Homes on market for 11 weeks and one day – 1Q2016 FNB finding
FNB’s latest Property Barometer found that seasonal factors excluded, agents point to residential market activity moving sideways from the previous quarter but down on a year ago. However, stock constraints remain significant and the market is still well balanced reports John Loos, FNB Home Loans household and property strategist, in a summary of his findings.
In our April edition of Property Monthly, we made mention of certain economic indicators appearing “less weak” in recent months, compared with last year. For one, both of South Africa’s Composite Leading Business Cycle Indicators, i.e. the SARB version and the OECD version, still showed year-on-year decline as at January, but this rate of year-on-year decline had diminished in magnitude since late in 2015. Our FNB Valuers had also pointed to residential demand having slowed in recent times, but residential supply-side constraints being key in sustaining a still well-balanced market despite this demand-side slowing.
Perhaps we are seeing something similar in the 1st Quarter 2016 FNB Estate Agent Survey, where some of the numbers either “treaded water” or even improved. However, the existence of strong 1st quarter seasonal factors means that the numbers require cautious interpretations.
In the survey, our sample of estate agents surveyed pointed to market activity levels rising during the 1st quarter of 2016. However, this is believed to be almost wholly due to positive seasonal factors, with February survey month typically being a strong seasonal one.
On a scale of 1 to 10, the 1st Quarter Residential Activity Indicator rose to 6.39, from the previous quarter’s 6.02. However, when one takes seasonal factors out through a statistical seasonal adjustment, we see that our seasonally-adjusted version of the Indicator remained unchanged on the prior quarter at 6.12. We would thus attribute the quarterly rise in the Activity Rating purely to seasonal factors.
The year-on-year rate of decline in the Activity Rating measured -5.1%, after the previous quarter’s -8.9%. Therefore, while activity may have treaded water from quarter to quarter on a seasonally adjusted basis, it had still declined noticeably since the corresponding quarter a year ago.
Other key indicators from the FNB Estate Agent Survey point to residential demand having slowed over the past 2 years or so, but nevertheless to a still-good balance between supply and demand in the residential market.

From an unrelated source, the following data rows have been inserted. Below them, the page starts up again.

Simulation summary

B2 ScAl [Pm-3m, cubic] by r2SCAN + Boltzmann transport with electron-phonon scattering (remark: this method missed its lab check on Hall coefficients for a constant mean free path; may not be converged) → low-field ordinary Hall constant at 295 K (positive if hole-like) -0.154 ×10⁻¹⁰ m³/C, phonon-limited Hall mobility μH at 295 K 1.1 cm² V⁻¹ s⁻¹
Re2SbO6 [C2/c, monoclinic], r2SCAN-relaxed structure, b < c < a by LAK + Boltzmann transport with a constant relaxation time (remark: the same calculation in r2SCAN missed its lab check on Hall coefficients for a constant mean free path; so anisotropic that a polycrystal's value can lie far from the mean; numerically unsure, as it hardly conducts in one direction) → orientation-averaged normal Hall coefficient at 295 K (low field, negative for n-type conduction) -5.42 ×10⁻¹⁰ m³/C
hcp Ti by RPBE + Boltzmann transport with electron-phonon scattering (remark: the same calculation in r2SCAN missed its lab check on Hall coefficients for a constant mean free path; the lattice has imaginary phonons at 295 K in one or more functionals) → weak-field ordinary Hall coefficient at 295 K with the magnetic field along the a axis -1.06 ×10⁻¹⁰ m³/C, low-field ordinary Hall coefficient RH at 295 K for B ∥ c 1.45 ×10⁻¹⁰ m³/C, orientation-averaged normal Hall coefficient at 295 K (low field, negative for n-type conduction) -0.225 ×10⁻¹⁰ m³/C, Hall mobility μH limited by electron-phonon scattering (T = 295 K, from orientationally averaged quantities) 0.50 cm² V⁻¹ s⁻¹
ZrTiTe4 [P2/m], r2SCAN structure, axes b < c < a by HSE06 + Boltzmann transport with a constant relaxation time (remark: the same calculation in r2SCAN missed its lab check on Hall coefficients for a constant mean free path; without dispersion, so weakly bound layers or chains may lie too far apart; so anisotropic that a polycrystal's value can lie far from the mean) → orientation-averaged normal Hall coefficient at 295 K (low field, negative for n-type conduction) 6.86 ×10⁻¹⁰ m³/C
Bi2PdO4 [I4cm, tetragonal], r2SCAN-relaxed structure by LAK + Boltzmann transport with a constant mean free path (remark: the same calculation in r2SCAN missed its lab check; it has a gap, or nearly one, in some functional, so may be no metal) → weak-field ordinary Hall coefficient at 295 K with the magnetic field along the a axis 9.45 ×10⁻¹⁰ m³/C, low-field ordinary Hall coefficient RH at 295 K for B ∥ c -74.0 ×10⁻¹⁰ m³/C, orientation-averaged normal Hall coefficient at 295 K (low field, negative for n-type conduction) -18.4 ×10⁻¹⁰ m³/C
V3S [I-42m, tetragonal], r2SCAN-relaxed structure by LAK + Boltzmann transport with a constant mean free path (remark: the same calculation in r2SCAN missed its lab check) → weak-field ordinary Hall coefficient at 295 K with the magnetic field along the a axis -1.50 ×10⁻¹⁰ m³/C, low-field ordinary Hall coefficient RH at 295 K for B ∥ c 0.207 ×10⁻¹⁰ m³/C, orientation-averaged normal Hall coefficient at 295 K (low field, negative for n-type conduction) -0.928 ×10⁻¹⁰ m³/C
γ-ZrNiH3, geometry optimized at the r²SCAN level, axis convention a < c < b by LAK + Boltzmann transport with a constant mean free path (remark: the same calculation in r2SCAN missed its lab check; a component's sign depends on the scattering that is assumed) → weak-field ordinary Hall coefficient at 295 K with the magnetic field along the a axis -0.627 ×10⁻¹⁰ m³/C, ordinary RH (B ∥ b, B → 0, 295 K) 1.33 ×10⁻¹⁰ m³/C, low-field ordinary Hall coefficient RH at 295 K for B ∥ c 2.04 ×10⁻¹⁰ m³/C, orientation-averaged normal Hall coefficient at 295 K (low field, negative for n-type conduction) 0.914 ×10⁻¹⁰ m³/C
BaMo3Se3 [P6_3/m, hexagonal], r2SCAN-relaxed structure by r2SCAN + Boltzmann transport with a constant mean free path (remark: this method missed its lab check; the mean Hall coefficient's sign depends on the scattering that is assumed; may not be converged; so anisotropic that a polycrystal's value can lie far from the mean) → weak-field ordinary Hall coefficient at 295 K with the magnetic field along the a axis -7.68 ×10⁻¹⁰ m³/C, low-field ordinary Hall coefficient RH at 295 K for B ∥ c -15.3 ×10⁻¹⁰ m³/C, orientation-averaged normal Hall coefficient at 295 K (low field, negative for n-type conduction) -10.2 ×10⁻¹⁰ m³/C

When agents are asked to estimate the average number of serious viewers per show house, they perceived a mild increase to 11.6 viewers in the 1st quarter 2016 survey, up from 11.29 in the previous quarter.
Eliminating possible seasonal influences by comparing this average with the corresponding quarter of 2015, it was also at a slightly higher level compared with an estimated 11 viewers in that quarter. That suggests some “treading of water” in terms of this indicator of residential demand during the 1st quarter, seasonal factors aside. However, these recent levels are significantly down on a high of 16,69 viewers reached in the 2nd quarter of 2013. This survey response is believed to be a residential demand-side indicator, suggesting slower demand compared with 2013/2014 levels, but no noticeable deterioration in the 1st quarter of 2016 compared with the previous quarter.

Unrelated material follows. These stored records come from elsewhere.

GGA-PBEsol run on orthorhombic Pb₂Sn₂CaS₅ [Imm2] (remark: doubtful: the gap is so narrow that the bands may be inverted) finished: directionally averaged hole effective mass (harmonic mean) = 0.177 mₑ
WC run on orthorhombic ordered K₀.₇₅Na₀.₂₅Cl [Cmmm] finished: directionally averaged hole effective mass (harmonic mean) = 1.567 mₑ
r²SCAN run on cubic Ba₄Po₃Te [Pm3̄m] finished: directionally averaged hole effective mass (harmonic mean) = 0.362 mₑ, highest zone-center phonon frequency of the computed cell = 91.33 cm⁻¹, formation energy referenced to the Fm3̄m phases of BaPo and BaTe = 2.873 meV per atom
r²SCAN run on Na2Ca2SbBi [P4mm] (remark: doubtful) finished: directionally averaged hole effective mass (harmonic mean) = 1.238 mₑ
r²SCAN+rVV10 run on monoclinic ordered WS₁.₅Te₀.₅ [Pm] finished: directionally averaged hole effective mass (harmonic mean) = 0.849 mₑ
TASK run on orthorhombic ordered BaMg₁.₅Cd₀.₅Sb₂ [C222] finished: directionally averaged hole effective mass (harmonic mean) = 0.368 mₑ
r²SCAN+D3(BJ) run on monoclinic Al₂InSeS₂ [C2/m] finished: directionally averaged hole effective mass (harmonic mean) = 1.445 mₑ, highest zone-center phonon frequency of the computed cell = 479.1 cm⁻¹, formation energy referenced to the C2/m phases of InAl₂S₃ and InAl₂Se₃ = -4.237 meV per atom
TASK run on Ba2SbH [P4/nmm] finished: directionally averaged hole effective mass (harmonic mean) = 0.435 mₑ
GGA-PBEsol run on ScSbO4 [C2/m] (remark: doubtful) finished: directionally averaged hole effective mass (harmonic mean) = 3.784 mₑ
GGA-PBEsol run on tetragonal Al₂CO [I4̄2d] finished: directionally averaged hole effective mass (harmonic mean) = 1.274 mₑ, isotropic shear modulus μ (Hill approximation) = 77.97 GPa, VRH Young's modulus = 201.2 GPa, elastic constant C11 = 197.3 GPa, elastic constant C12 = 148.3 GPa
rev-vdW-DF2 run on monoclinic AuK₄ICl₂ [P2/m] (remark: doubtful) finished: directionally averaged hole effective mass (harmonic mean) = 1.449 mₑ
MS-B86bl run on triclinic Ga₄Pb₃BaO₁₀ [P1] (remark: doubtful) finished: directionally averaged hole effective mass (harmonic mean) = 2.522 mₑ
AM05 run on trigonal CsSbTeO₆ [P312] finished: directionally averaged hole effective mass (harmonic mean) = 2.739 mₑ
SOGGA run on K5H4Cl [Immm] (remark: doubtful) finished: directionally averaged hole effective mass (harmonic mean) = 2.149 mₑ
TASK run on cubic SrBaGe [F4̄3m] (remark: doubtful) finished: directionally averaged hole effective mass (harmonic mean) = 0.789 mₑ
r²SCAN+D3(BJ)-ATM run on orthorhombic Al₆InP₇ [Imm2] finished: directionally averaged hole effective mass (harmonic mean) = 0.453 mₑ
r²SCAN+rVV10 run on triclinic ordered CaSi₀.₅Ge₁.₅O₅ [P1̄] finished: directionally averaged hole effective mass (harmonic mean) = 2.609 mₑ, formation energy referenced to the C2/c phases of CaGe₂O₅ and CaSi₂O₅ = 25.68 meV per atom
GGA-PBEsol run on tetragonal RbHCl₂ [I4/mcm] (remark: doubtful) finished: directionally averaged hole effective mass (harmonic mean) = 1.471 mₑ
GGA-PBEsol run on tetragonal In₂MgGeN₄ [I4̄2m] finished: directionally averaged hole effective mass (harmonic mean) = 0.271 mₑ, isotropic shear modulus μ (Hill approximation) = 65.22 GPa, VRH Young's modulus = 169.9 GPa, elastic constant C11 = 202.9 GPa, elastic constant C12 = 110.2 GPa
GGA-PBEsol run on monoclinic ordered CaSn₀.₅Ge₀.₅S₂ [P2/m] finished: directionally averaged hole effective mass (harmonic mean) = 0.344 mₑ, isotropic shear modulus μ (Hill approximation) = 37.34 GPa, VRH Young's modulus = 93.64 GPa, Hill-averaged Poisson ratio = 0.254, isotropic aggregate VP = 5.519 km/s
GGA-PBEsol run on YInSe2 [R3m] (remark: doubtful: the gap is so narrow that the bands may be inverted) finished: directionally averaged hole effective mass (harmonic mean) = 0.211 mₑ
rev-vdW-DF2 run on rhombohedral ordered GeSe₀.₅Te₀.₅ [R3m] (remark: doubtful: the gap is so narrow that the bands may be inverted) finished: directionally averaged hole effective mass (harmonic mean) = 0.303 mₑ
r²SCAN run on rhombohedral HgSiF₆ [R3̄] finished: directionally averaged hole effective mass (harmonic mean) = 2.660 mₑ, isotropic shear modulus μ (Hill approximation) = 15.46 GPa, VRH Young's modulus = 39.98 GPa, elastic constant C11 = 53.37 GPa, elastic constant C12 = 11.19 GPa
GGA-PBEsol run on Y4Te3SeS3 [C2] (remark: doubtful) finished: directionally averaged hole effective mass (harmonic mean) = 0.534 mₑ
GGA-PBEsol run on HgP2 [Pna21] finished: directionally averaged hole effective mass (harmonic mean) = 0.421 mₑ, isotropic shear modulus μ (Hill approximation) = 32.32 GPa, VRH Young's modulus = 83.24 GPa, Hill-averaged Poisson ratio = 0.288, isotropic aggregate VP = 4.112 km/s
LDA run on monoclinic In₂ScAg₃Te₆ [C2] finished: directionally averaged hole effective mass (harmonic mean) = 0.317 mₑ
GGA-PBEsol run on monoclinic NbSrF₇ [P2₁/m] finished: directionally averaged hole effective mass (harmonic mean) = 3.953 mₑ, isotropic shear modulus μ (Hill approximation) = 26.98 GPa, VRH Young's modulus = 69.41 GPa, highest zone-center phonon frequency of the computed cell = 635.1 cm⁻¹, Hill-averaged Poisson ratio = 0.286, isotropic aggregate VP = 4.513 km/s
r²SCAN run on LiYPtSi [F-43m] finished: directionally averaged hole effective mass (harmonic mean) = 0.255 mₑ
TASK run on monoclinic WCa₂O₅ [C2] (remark: doubtful) finished: directionally averaged hole effective mass (harmonic mean) = 2.605 mₑ
HSE run on Ru4As6BiP [Cm] (remark: doubtful) finished: directionally averaged hole effective mass (harmonic mean) = 0.260 mₑ
r²SCAN+rVV10+SOC run on cubic MgPo [F4̄3m] finished: directionally averaged hole effective mass (harmonic mean) = 0.172 mₑ
GGA-PBEsol run on tetragonal Zn₄Hg₃S₇ [I4̄m2] finished: directionally averaged hole effective mass (harmonic mean) = 0.205 mₑ, isotropic shear modulus μ (Hill approximation) = 24.49 GPa, VRH Young's modulus = 65.82 GPa, elastic constant C11 = 109.0 GPa, elastic constant C12 = 38.94 GPa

The agents implicitly explain part of the reason why residential demand is off the highs of 2013/14 when they answer the question related to home affordability. While they don’t perceive affordability levels to have deteriorated severely, their affordability perceptions in recent quarters were on average noticeably worse than in 2014. This could largely be explained by rising interest rates since early-2014.
But while the market appears to be off its demand highs of recent years, the agents continue to point to significant residential supply constraints, which are believed to be key in sustaining a still well-balanced market.
One of the indications of supply side constraints comes out in a significant percentage of agents that continues to point to “stock constraints” as a key issue in shaping their near term expectation of residential activity levels. In the 1st quarter of 2016 survey this percentage of agents citing stock constraints rose once more, after 3 prior quarters of decline, from 13.4% in the final quarter of 2015 to 17.3%. This remains significant, despite being down on a multi-year high of 24% in the 1st quarter a year ago.
Therefore, despite the indications of demand being lower on a year to 2 years ago, to date the impact on the market balance doesn’t appear to have been severe, if one looks at potential indicators of the balance between supply and demand or of “price realism”. The estimated average time of properties on the market actually declined slightly, from a previous quarter’s 12 weeks and 1 day, to 11 weeks and 1 day in the 1st quarter of 2016, having hovered at these levels since back in 2014. This continues to reflect a good market balance, and we see the reported supply-side constraints as being a key contributor to this balance.
A concern emanating from the survey, although not necessarily surprising, has been a noticeable rise in the percentage of respondents pointing to “Economic Stress/General Pessimism” in the market, along with a decline in those perceiving “Positive Consumer Sentiment”, in recent surveys.